Unless you are the #1 choice for your core customers, with staggeringly strong loyalty & advocacy ratings and nary a competitive threat on the horizon, you’re probably working to close performance gaps between you and the market leaders.
But here’s a potentially big problem. There’s a pretty good chance you are working to become less bad. But don’t confuse that with actually being good.
I worked at one major retailer where we analyzed a mountain of consumer research, identified key drivers of market performance and rated ourselves against our “best in class” competitors. On a scale of 1 – 10–across key purchase dimensions–we had lots of “5’s” and “6’s” whereas the market leaders had primarily “8’s” and “9’s.”

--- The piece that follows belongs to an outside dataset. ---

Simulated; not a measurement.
{"material": "amorphous Fe₈₀B₁₂Si₈", "nominal_atomic_percent": {"B": 12.0, "Fe": 80.0, "Si": 8.0}, "how_its_cells_were_made": "The learned potential PET-OMat-S 1.0 cooled 4 melts of about 100 atoms (starting temperature 2600 to 2900 K) at 70 to 80 K/ps, with its pressure corrected to DFT's, to 45% of their starting temperature, and then to 300 K in a few ps. VASP, in r²SCAN at one k-point, with collinear spin from a ferromagnetic start, then relaxed each glass's atoms and volume at 0 K. So fast a quench leaves more disorder than a real glass has, and the composition may really crystallise or unmix.", "cell": "Number 1 of 4. One cell's values scatter about the glass's.", "atoms_in_the_cell": {"B": 12, "Fe": 80, "Si": 8}, "structure": {"method": "A learned potential's quench, relaxed in r²SCAN by VASP.", "cubic_cell_side_angstrom": 10.376, "positions_angstrom": {"B": [[3.91, 2.68, 1.39], [7.08, 2.6, 2.0], [4.38, 3.36, 3.02], [6.27, 1.5, 4.77], [7.7, 9.19, 6.01], [8.73, 2.24, 1.91], [1.39, 0.93, 10.15], [4.52, 4.07, 7.67], [4.48, 6.82, 4.96], [8.85, 9.67, 0.48], [1.07, 4.65, 1.23], [9.84, 1.14, 4.85]], "Fe": [[3.75, 3.64, 9.78], [2.56, 10.26, 8.69], [3.07, 4.6, 1.78], [5.09, 6.52, 7.42], [8.79, 7.9, 9.62], [8.12, 0.84, 6.24], [0.19, 1.09, 6.99], [9.14, 5.6, 5.08], [5.61, 1.76, 0.24], [6.34, 3.01, 6.4], [9.23, 3.15, 5.39], [6.96, 9.96, 3.95], [9.58, 5.99, 1.1], [8.4, 2.75, 7.79], [7.91, 8.39, 1.97], [1.05, 4.58, 9.6], [5.01, 5.59, 0.02], [10.22, 2.37, 9.23], [6.35, 3.59, 3.95], [9.63, 9.42, 5.18], [4.36, 1.95, 8.02], [7.49, 0.56, 1.48], [4.09, 9.13, 7.13], [1.42, 8.49, 3.06], [5.69, 0.46, 6.46], [4.33, 4.89, 5.75], [4.37, 2.4, 5.06], [3.8, 7.35, 1.8], [6.88, 6.56, 9.02], [7.96, 7.78, 4.46], [9.45, 10.06, 2.9], [9.84, 1.08, 0.72], [1.29, 0.2, 1.79], [2.59, 6.35, 3.87], [5.5, 7.92, 3.41], [2.04, 2.22, 8.65], [0.21, 3.9, 7.36], [1.22, 2.5, 5.12], [2.79, 6.91, 6.33], [5.64, 3.86, 1.45], [2.51, 7.84, 8.47], [7.87, 2.68, 10.3], [7.94, 7.18, 6.87], [0.12, 6.59, 7.39], [8.04, 1.71, 3.77], [6.89, 9.28, 10.17], [1.42, 9.15, 6.77], [3.17, 8.59, 4.77], [6.46, 5.89, 5.17], [0.69, 4.46, 3.19], [4.67, 7.92, 9.61], [5.28, 9.6, 1.43], [2.36, 8.78, 0.46], [4.85, 5.53, 3.2], [6.68, 9.02, 7.88], [9.87, 6.97, 3.25], [8.64, 4.12, 3.03], [9.04, 5.06, 9.06], [5.82, 8.29, 5.72], [9.78, 3.65, 0.87], [1.18, 5.11, 5.56], [1.71, 2.65, 0.93], [3.4, 0.84, 0.58], [9.37, 9.01, 7.5], [0.38, 9.6, 9.54], [5.39, 1.49, 2.71], [1.45, 6.56, 1.7], [7.47, 5.08, 0.59], [4.6, 0.01, 4.47], [0.65, 7.01, 9.67], [2.73, 3.39, 6.75], [1.37, 0.13, 4.4], [2.87, 0.82, 6.26], [6.64, 1.33, 8.48], [2.71, 5.34, 8.07], [7.31, 6.07, 2.84], [0.1, 2.08, 3.02], [2.78, 1.87, 3.1], [8.65, 0.39, 8.99], [6.24, 3.99, 8.85]], "Si": [[7.83, 4.85, 6.99], [4.9, 10.25, 9.2], [10.31, 8.36, 1.24], [3.31, 9.8, 2.64], [2.81, 4.04, 4.2], [6.16, 7.29, 1.03], [0.77, 7.52, 5.16], [2.84, 6.27, 10.25]]}}, "density": {"method": "The volume that VASP's r²SCAN gave after the learned potential's quench.", "known_error": "Against 31 measured amorphous metals it was 3% high on average, and its root-mean-square error in a change was 9%.", "g_per_cm3": 7.17}}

At a meeting of our top executives our recently anointed leader breathlessly announced, with considerable fanfare, that we would drive all our efforts (all of them!) to close the gaps versus our targeted competition. He was confident that with the right focus and intense commitment we could quickly improve our scores to “7’s” across the board.
In other words, we would still suck. Just not quite as much as before.
He didn’t last long.
In my experience, way too much time, energy and money is spent in search of mediocrity.
And even on the rare occasions that a company is successful in closing the identified gaps, by the time implementation occurs, consumer expectations and/or competitive performance has shifted. The cycle begins anew. And you’re still #2. Or #3. Or worse.
Compelling, customer-centric growth strategies aren’t about shoring up your weaknesses. They are about being remarkably relevant and differentiated on the key dimensions of current and future customer loyalty and advocacy.
If you have major gaps to address, clearly you have to pass through the chasm of mediocrity to get closer to the other side.
But don’t kid yourself that you don’t have more work to do. Ultimately a “less bad” strategy is never a good idea.